Multimodal chats hide a recurring cost: every image and attachment in the thread is converted to tokens and re-sent on every follow-up turn, the same way text is. A single screenshot commonly lands in the high hundreds to a couple thousand input tokens depending on its resolution, and a multi-page PDF can be far more. If you paste a screenshot, get an answer, and keep chatting, you re-pay for those pixels on turn after turn even though you're now only discussing text.
Before (wasteful):
Turn 1: [uploads a 1,600-token dashboard screenshot] "What's the error in this chart?"
Turn 2: "Okay, how do I fix that query?" (screenshot re-sent)
Turn 3: "Write a test for it." (screenshot re-sent again)

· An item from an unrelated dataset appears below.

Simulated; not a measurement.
{"formula": "Fe3Sn", "space_group": "Pmmn", "property": "relaxed structure and formation energy", "method": {"name": "r²SCAN", "program": "dft", "known_error": "On magnetic metals in our tests, it missed measured formation enthalpies by 0.08 eV per atom and volumes by 2% on average. Its competing phases and elements may have used any of our builds. Put on one zero, their energies agreed within 0.13 meV per atom in nine of ten, but about one magnetic run in fifty ended in another state."}, "notes": ["A learned potential took the relaxation's first steps, and DFT finished it. No distortion of lower symmetry was looked for, except any that an order of spins or orbitals brings, so the crystal may be unstable against one.", "The values with spin–orbit coupling rest on a further run, with no atom moved and the spins started along c. All the others leave it out.", "The hull is built from a list of measured and predicted phases of these elements, in the same method. Most of those were relaxed by a learned potential and then loosely by DFT, which in a few left the potential's cell as it was.", "In our tests the cohesive energies of 22 transition metals missed by 0.4 eV per atom on average, and a compound carries its elements' errors in proportion.", "The states at the Fermi level are averaged over about 0.1 eV.", "A label such as Fe1 counts that element's sites, in the structure's order.", "The formation energy is relative to ferromagnetic bcc Fe and grey Sn.", "r²SCAN puts the magnetic metals Cr, Fe and Co too low in energy beside many of their compounds, so one that has been made can seem unstable, most of all where that element is among its competing phases. In our tests, the formation energies of CoSb, Co₂P, Zr₂Co, HfCo₂, FeGe, FeSi and Cr₃Si lay about 0.1 to 0.2 eV per atom above measured ones, but those of Pt's alloys with Cr or Fe (CrPt₃, FePt, FePt₃ and Fe₃Pt) lay about as far below. r²SCAN puts grey tin, the reference for Sn, about 0.1 eV per atom too far below white tin, the metal (against the real difference in Mehl et al., arXiv:2010.07168). So a metal's formation energy can be about 0.1 eV too high for each Sn atom, as our fit to measured intermetallics also finds, with a wide scatter. That changes its energy above the hull only where elemental Sn is a competing phase.", "r²SCAN can give a metal moments that are too large, or that the real one lacks, and can choose the wrong order."], "structure": {"origin_choice": 2, "cell": {"a": 4.39, "b": 5.369, "c": 4.805}, "sites": [["Fe", "2a", 0.25, 0.25, 0.2191], ["Fe", "4e", 0.25, 0.5027, 0.6463], ["Sn", "2b", 0.25, 0.75, 0.1428]], "relaxed_in": "r²SCAN", "before_relaxation": {"source": "a calculated one from the Open Quantum Materials Database", "space_group": "Fm-3m", "cell": {"a": 5.991}, "sites": [["Fe", "4a", 0, 0, 0], ["Fe", "8c", 0.25, 0.25, 0.25], ["Sn", "4b", 0.5, 0.5, 0.5]]}}, "values": {"formation_energy_eV_per_atom": 0.115, "energy_above_hull_meV_per_atom": 115, "cohesive_energy_eV_per_atom": 4.2, "band_gap_eV": 0.0, "states_at_fermi_level_per_eV_per_atom": 0.49, "unenhanced_sommerfeld_coefficient_mJ_per_K2_per_mol_of_atoms": 1.17, "density_g_per_cm3": 8.39, "volume_Å3_per_atom": 14.16, "magnetic_order": "ferromagnetic", "kind_of_order_is_decided_in_this_method": true, "net_moment_μB_per_formula_unit": 8.05, "formation_energy_with_spin_orbit_eV_per_atom": 0.116, "band_gap_with_spin_orbit_eV": 0.0, "states_at_fermi_level_with_spin_orbit_per_eV_per_atom": 0.53, "dimensions_of_bonding": 3, "is_polar": false, "nearest_neighbours_Å": {"Fe–Fe": 2.46, "Fe–Sn": 2.71}, "neighbours": {"Fe1": "8 Fe (2 at 2.46, 4 at 2.65 and 2 at 3.07 Å) and 4 Sn (2 at 2.71 and 2 at 2.80 Å) [anticuboctahedron]", "Fe2": "8 Fe (7 at 2.46 to 2.71 and 1 at 3.07 Å) and 4 Sn (1 at 2.73, 1 at 2.76 and 2 at 2.77 Å) [anticuboctahedron]", "Sn": "12 Fe at 2.71 to 2.80 Å [anticuboctahedron]"}, "shortest_distances_of_other_pairs_Å": {"Sn–Sn": 3.73}, "lowest_mixture_of_other_formulas": [{"formula": "Fe", "share_of_atoms": 0.75}, {"formula": "Sn", "share_of_atoms": 0.25}], "energy_above_that_mixture_meV_per_atom": 115}, "measured": ["Measured on Fe3Sn (P63/mmc): net moment 1.7 μB/atom (at 2 K, by SQUID magnetometry, on a single crystal).", "Measured on Fe3Sn (P63/mmc): saturation moment per atom 1.7 μB (single crystal, 2 K, SQUID magnetometry).", "Measured on Fe3Sn (P63/mmc): volume 13.98 Å³/atom (diffraction)."], "notes_on_the_results": {"notes": ["The crystal's relaxation began in space group Fm-3m with 4 atoms in the primitive cell, and didn't keep that symmetry.", "Another structure of this formula, a measured one (COD 1538363) in space group P6_3/mmc, lies 51 meV per atom below the crystal. That structure has a formation energy of 0.064 eV per atom and 14.2 Å³ per atom, and is listed with 8 atoms in its primitive cell. On its own mesh of k-points, that structure's gap is zero in r²SCAN.", "The relaxed crystal is itself among the listed phases, one built by analogy with a form of Ni₃Sn."]}, "run_times": {"relaxation_and_ground_state": ["The learned potential PET-OMat, first guess at the structure, which DFT may not use (4 atoms): 13 s on 4 vCPUs (AMD EPYC).", "r²SCAN single point, 12 runs: from 5 s (4 atoms, 6×6×6 k-mesh, spin-polarised) to 47 s (16 atoms, 128 k-points, spin-polarised, light settings) on 4 vCPUs (AMD EPYC), summing to 3.5 min.", "r²SCAN single point, 4 runs (spin-polarised): from 9 s (8 atoms, 864 k-points) to 23 s (16 atoms, 392 k-points) on 16 vCPUs (AMD EPYC), summing to 72 s.", "r²SCAN relaxation (4 atoms, 9×9×9 k-mesh, spin-polarised, 5 steps): 8 s on 4 vCPUs (AMD EPYC).", "r²SCAN relaxation, 7 runs (spin-polarised): from 10 s (4 atoms, 16×16×16 k-mesh, 5 steps) to 47 s (16 atoms, 392 k-points, 4 steps) on 16 vCPUs (AMD EPYC), summing to 2.9 min.", "r²SCAN single point, 2 runs (8 atoms, 256 k-points, spin-polarised, light settings): 14 to 61 s each on 4 vCPUs (AMD EPYC).", "r²SCAN single point with band energies (8 atoms, 784 k-points, bands at 320 k-points, spin-polarised): 25 s on 16 vCPUs (AMD EPYC).", "r²SCAN single point with density of states (8 atoms, 216 k-points, 1,728-point k-mesh for the density of states, spin-polarised): 16 s on 16 vCPUs (AMD EPYC).", "r²SCAN+SOC single point with density of states (8 atoms, 216 k-points, 1,728-point k-mesh for the density of states): 46 s on 16 vCPUs (AMD EPYC).", "Together these used 1.8 vCPU-hours."]}}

Three turns, three full charges for an image you only needed once.
After (lean):
Turn 1: [uploads screenshot] "Transcribe the error text and the failing query verbatim, then we'll continue."
Turn 2+: Continue in a fresh message (or new chat) using the transcribed text. No image re-sent.

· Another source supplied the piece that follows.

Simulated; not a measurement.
{"material": "amorphous Si₈₀Zr₂₀ oxide", "nominal_atomic_percent": {"O": 66.67, "Si": 26.67, "Zr": 6.67}, "how_its_cells_were_made": "The learned potential PET-MAD-S 1.6 cooled 6 melts of about 102 atoms (starting temperature 4100 to 4500 K) at 90 to 99 K/ps, with its pressure corrected to DFT's, to 45% of their starting temperature, and then to 300 K in a few ps. VASP, in r²SCAN+rVV10 without spin, then relaxed each glass's atoms and volume at 0 K. Springs kept the hot anions from pairing. So fast a quench leaves more disorder than a real glass has, and the composition may really crystallise or unmix.", "cells": 6, "density": {"method": "The volume that VASP's r²SCAN+rVV10 gave after the learned potential's quench.", "known_error": "It was 4% from the measured density (root mean square) in 45 oxide glasses and dense films.", "caution": "Some of these results are doubtful; see the notes after them.", "g_per_cm3": 2.7, "notes_on_the_results": {"caution": ["In cell 4, 10% of the volume lies over 2.2 Å from any atom, where another cell of this glass has 3%. Such holes can put the density, the conductivity and the dielectric constants far under a dense film's."]}}, "thermal_conductivity": {"method": "Calculated by the harmonic theory of Allen and Feldman, in r²SCAN+rVV10 without spin, by our plane-wave PAW DFT code. That relaxed each cell's atoms again at its volume, to 0.003 eV/Å, and found its force constants by perturbation theory, at 500 eV and Γ. They were interpolated to 4×4×4 wavevectors, with the long-ranged forces of the Born charges. A mode's diffusivity sums its couplings to the others by the heat flux, and we gave that sum's delta function a Gaussian's standard deviation of 1.4 meV, which is four spacings of the lower half of the modes. The modes have Bose–Einstein statistics, and the structure is frozen at every temperature. Anharmonicity, the long free paths of sound waves, any electrons' heat and a film's interfaces are left out.", "known_error": "It usually reads low, and it failed its check on films. For about 55 bulk oxide glasses at room temperature, it gave a median 0.8 of the measured value, and 0.65 to 1.1 for eight in ten. About a quarter of those were measured as diffusivities, which we multiplied by our own heat capacities. For 19 oxide and nitride films the median was 0.8 too, but that range was 0.5 to 1.6, and it predicted the changes between one laboratory's films no better than assuming none. In–Zn and In–Ga–Zn oxides read 0.45 to 0.75, and no oxide of Hf or Zr could be checked. Other temperatures are nearly unchecked, and the cold values can be much lower still, as Si₃N₄'s was at 100 K.", "numerical_tests": "In tests on three to fourteen oxide cells each, other k-points, a higher cutoff or HSE06 moved the value at 300 K by under 2%. Twice the atoms moved Al₂O₃'s by 2%, and SiO₂'s by −1 ± 8%. VASP's force constants, with our own sum, agreed within 3% in two cells.", "cautions": ["Some of these results are doubtful; see the notes after them."], "at_300_k_w_per_m_k": 0.777, "its_standard_error_over_the_cells": 0.01, "by_cell_at_300_k_w_per_m_k": {"1": 0.803, "2": 0.74, "3": 0.795, "4": 0.733, "5": 0.809, "6": 0.779}, "thermal_diffusivity_at_300_k_mm2_per_s": 0.449, "by_temperature_w_per_m_k": {"100 K": 0.424, "150 K": 0.563, "200 K": 0.657, "250 K": 0.725, "300 K": 0.777, "400 K": 0.849, "500 K": 0.896, "600 K": 0.926}, "notes_on_the_results": {"cautions": ["In cells 1, 4 and 5, some interpolated modes away from Γ are imaginary, and are left out."]}}, "minimum_thermal_conductivity": {"method": "Cahill and Pohl's formula, for comparison, with the speeds of sound from Voigt's averages of VASP's r²SCAN+rVV10 elastic constants. For those a learned potential proposed how the ions follow a strain.", "known_error": "For about 75 oxides and nitrides, the value at 300 K was a median 1.0 times the measured one, and 0.7 to 1.6 for eight in ten. Such cells' Young's moduli average about a fifth under the measured ones, so the speeds are probably a tenth low.", "longitudinal_and_transverse_speeds_km_per_s": [5.12, 2.97], "at_300_k_w_per_m_k": 0.91, "at_high_temperature_w_per_m_k": 1.0}, "thermodynamics": {"method": "Our harmonic sums over the same r²SCAN+rVV10 modes of our DFT code, at constant volume.", "known_error": "They weren't checked against measurements. They leave out anharmonicity, expansion, the glass transition and the configurational entropy.", "heat_capacity_j_per_g_k": {"100 K": 0.244, "150 K": 0.372, "200 K": 0.479, "250 K": 0.567, "300 K": 0.64, "400 K": 0.749, "500 K": 0.823, "600 K": 0.873}, "vibrational_entropy_at_300_k_j_per_k_and_mole_of_atoms": 15.6, "zero_point_energy_mev_per_atom": 97.0}, "vibrations": {"method": "Our sums over the same harmonic r²SCAN+rVV10 modes and Allen–Feldman diffusivities of our DFT code, with the cells pooled. A participation ratio is 1 where all atoms share a mode's energy equally.", "known_error": "They weren't checked against measurements. In four cells of various glasses, VASP's wavenumbers agreed within about 5 cm⁻¹ (root mean square). So small a cell describes the lowest band poorly, and overstates a localised mode's participation ratio.", "columns": ["per cent of the modes", "their mean diffusivity in mm²/s", "per cent of the conductivity at 300 K", "their mean participation ratio at Γ", "per cent of the infrared intensity at Γ, by the Born charges of every cell"], "by_wavenumber_per_cm": {"0 to 100": [7.5, 0.863, 23.0, 0.41, 0.2], "100 to 200": [12.8, 0.675, 29.6, 0.45, 0.7], "200 to 300": [12.5, 0.461, 18.3, 0.44, 2.1], "300 to 400": [12.9, 0.325, 12.0, 0.44, 5.3], "400 to 500": [11.6, 0.269, 7.7, 0.41, 10.4], "500 to 600": [6.8, 0.218, 3.1, 0.33, 4.7], "600 to 700": [5.1, 0.195, 1.7, 0.27, 5.2], "700 to 800": [5.9, 0.228, 1.8, 0.24, 4.4], "800 to 900": [4.7, 0.102, 0.5, 0.15, 5.8], "900 to 1000": [5.4, 0.133, 0.6, 0.15, 23.4], "1000 to 1100": [7.5, 0.214, 0.9, 0.21, 26.6], "1100 to 1200": [6.0, 0.275, 0.7, 0.18, 9.1], "1200 to 1300": [1.5, 0.178, 0.1, 0.07, 2.1]}}, "dielectric_response": {"method": "Perturbation theory in r²SCAN+rVV10 by our DFT code, on a shifted 2×2×2 mesh, with the ions' part from the harmonic modes at Γ. One soft mode can dominate that part in a cell, so these are medians over every cell.", "known_error": "These weren't themselves checked against measurements. In 356 oxide cells both constants were a median 2% above those of a method in VASP, whose static constant erred by about 25% against measured oxides. That one was 1.6 to 1.8 times too high for five of nine films with much La or Zr, and only 0.4 to 0.6 of the four highest measured constants, those of Nb₂O₅, SrTa₂O₆, LaLuO₃ and a bismuth borate.", "electronic_dielectric_constant": 2.49, "static_dielectric_constant": 5.45, "mean_born_charges_e": {"O": -1.77, "Si": 3.36, "Zr": 4.25}}, "run_times": ["r²SCAN+rVV10 relaxation, perturbation theory with a field and Allen–Feldman sums in our DFT code, 6 runs (99 to 102 atoms): 457 to 807 s each on 16 vCPUs (AMD EPYC)."]}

You convert the visual into a few dozen tokens of text once, then work from the text.
Why it works: Vision models tokenize images by area or tile count, so a high-res attachment is genuinely expensive, and a stateless API re-bills the whole conversation each turn. Once the salient content is in text form, the pixels add cost without adding information. Removing them shrinks every subsequent request.
Practical moves:
- Ask the model to extract what matters (error text, table values, layout notes) on the first turn, then drop the image.
- In chat UIs that keep attachments inline, start a new chat once you're past the visual step and paste the extracted text.

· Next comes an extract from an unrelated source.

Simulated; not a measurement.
{"formula": "CoMnPtO6", "space_group": "P-31c", "property": "orbital make-up of the electronic states", "method": {"name": "r²SCAN+U (U = 2.3 eV on Co and 1.7 eV on Mn), with Löwdin's projections of the states", "program": "our DFT code", "known_error": "In our tests on eleven compounds of Cr to Ni, VASP's U, which acts on other orbitals than our DFT code's, gave the d states 1 to 9 points more of the valence edge, in one made the lowest empty state another band's, and moved the d states' centre up by up to 0.4 eV and the anion's p down by up to 0.6 in the five where those were compared, while another choice of orbitals often changes a share by 10 to 60% of itself."}, "notes": ["Our DFT code projects the states on free atoms' orbitals, made orthogonal by Löwdin's method, and our own script averages over energy, so counts and shares are approximate.", "A shell's centre is the mean energy of the middle 80% of its filled states, over all its element's atoms, and its marks are the means around their 10% and 90% points. Its count includes its share of the bonds, so a formally empty shell has one too.", "What a shell has below the lowest energy that is counted, as in the 2s bands of N, O and F, is left out, so its count can be short.", "Energies are from the Fermi level, and states are counted down to −12 eV. A shell may have gaps between its marks, so its centre is a mean and needn't be a level. Weight in a distant band can pull a mark far out, and the centre too.", "The U lowers the filled states of the shell that it acts on and raises the empty ones, so these figures depend on its size.", "Densities of states are of both spins, and are converged to about 5%, except beside narrow peaks and in dips. Those at the Fermi level are averaged over about 0.1 eV, so beside a steep edge they take in its tail.", "The rest of the states lies in shells that aren't named, such as most elements' outer s, or in no orbital, as between the atoms. Most metals' empty p shells aren't projected on, so their neighbours' counts and shares take in part of that weight.", "These states are calculated without spin–orbit coupling, which would split Pt 5d.", "The remaining notes are on the crystal's structure and ground state.", "r²SCAN+U can choose the wrong magnetic order, or give one to a crystal that really has none."], "caution": "The crystal's structure or ground state is in some doubt; see the notes after the results.", "values": {"filled_shells": {"Co 3d": {"electrons_per_atom": 7.1, "centre_eV": -2.83, "lower_mark_eV": -5.8, "upper_mark_eV": -0.8}, "Mn 3d": {"electrons_per_atom": 4.8, "centre_eV": -4.71, "lower_mark_eV": -7.0, "upper_mark_eV": -2.0}, "Pt 5d": {"electrons_per_atom": 7.4, "centre_eV": -4.68, "lower_mark_eV": -7.5, "upper_mark_eV": -0.8}, "O 2p": {"electrons_per_atom": 4.9, "centre_eV": -3.96, "lower_mark_eV": -7.2, "upper_mark_eV": -0.8}}, "states_at_the_fermi_level_per_eV_per_atom": 0.36, "mean_states_per_eV_per_atom_in_ranges_from_the_fermi_level": {"−1.5 to 0 eV": 0.69, "−0.3 to 0 eV": 0.59, "0 to 0.3 eV": 0.28, "0 to 1.5 eV": 0.2}, "shares_at_the_fermi_level_percent": {"O 2p": 66, "Pt 5d": 17, "Co 3d": 11, "Mn 3d": 3, "the rest": 2}, "states_at_the_fermi_level_per_eV_per_atom_of_its_element": {"Co 3d": 0.36, "Mn 3d": 0.11, "Pt 5d": 0.55, "O 2p": 0.36}}, "structure": {"cell": {"a": 4.864, "c": 8.283}, "sites": [["Co", "2c", "1/3", "2/3", 0.25], ["Mn", "2b", 0, 0, 0], ["Pt", "2d", "2/3", "1/3", 0.25], ["O", "12i", 0.0131, 0.344, 0.123]], "relaxed_in": "r²SCAN+U (U = 2.3 eV on Co and 1.7 eV on Mn)", "starting_structure": "a calculated one from the Alexandria database"}, "ground_state": {"method": "r²SCAN+U", "program": "our DFT code", "energy_above_hull_meV_per_atom": 134, "magnetic_order": "ferromagnetic"}, "notes_on_the_results": {"notes": ["Within 1.5 eV of the Fermi level the density of states, per eV and atom and averaged over about 0.1 eV, is highest (1.03) at −1.40 eV. It stays above half of that from −1.68 to −0.12 eV, which reaches beyond those 1.5 eV. Within 1.5 eV of the Fermi level it is lowest (0.092) at +0.50 eV.", "The remaining notes are on the crystal's structure and ground state.", "The electrons with a U may settle in several states, and this is the lowest that a search found in this cell.", "The crystal comes out as a metal with its U, which suits insulators: a U favours moments, and an order of charges or orbitals that would open a gap can be missed."]}, "run_times": {"this_property": ["Our DFT code, r²SCAN+U single point with density of states (18 atoms, 405 k-points, 2,048-point k-mesh for the density of states, spin-polarised): 53 s on 16 vCPUs (AMD EPYC)."]}}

- Downscale before uploading when fine detail isn't needed; a 4K screenshot of a few lines of red text wastes most of its tokens.
- Keep the image only while you're genuinely still asking about visual specifics (exact colors, spatial layout).
The rule of thumb: an image is an expensive input you should consume once and convert to cheap text, not a sticky attachment you drag through the whole conversation.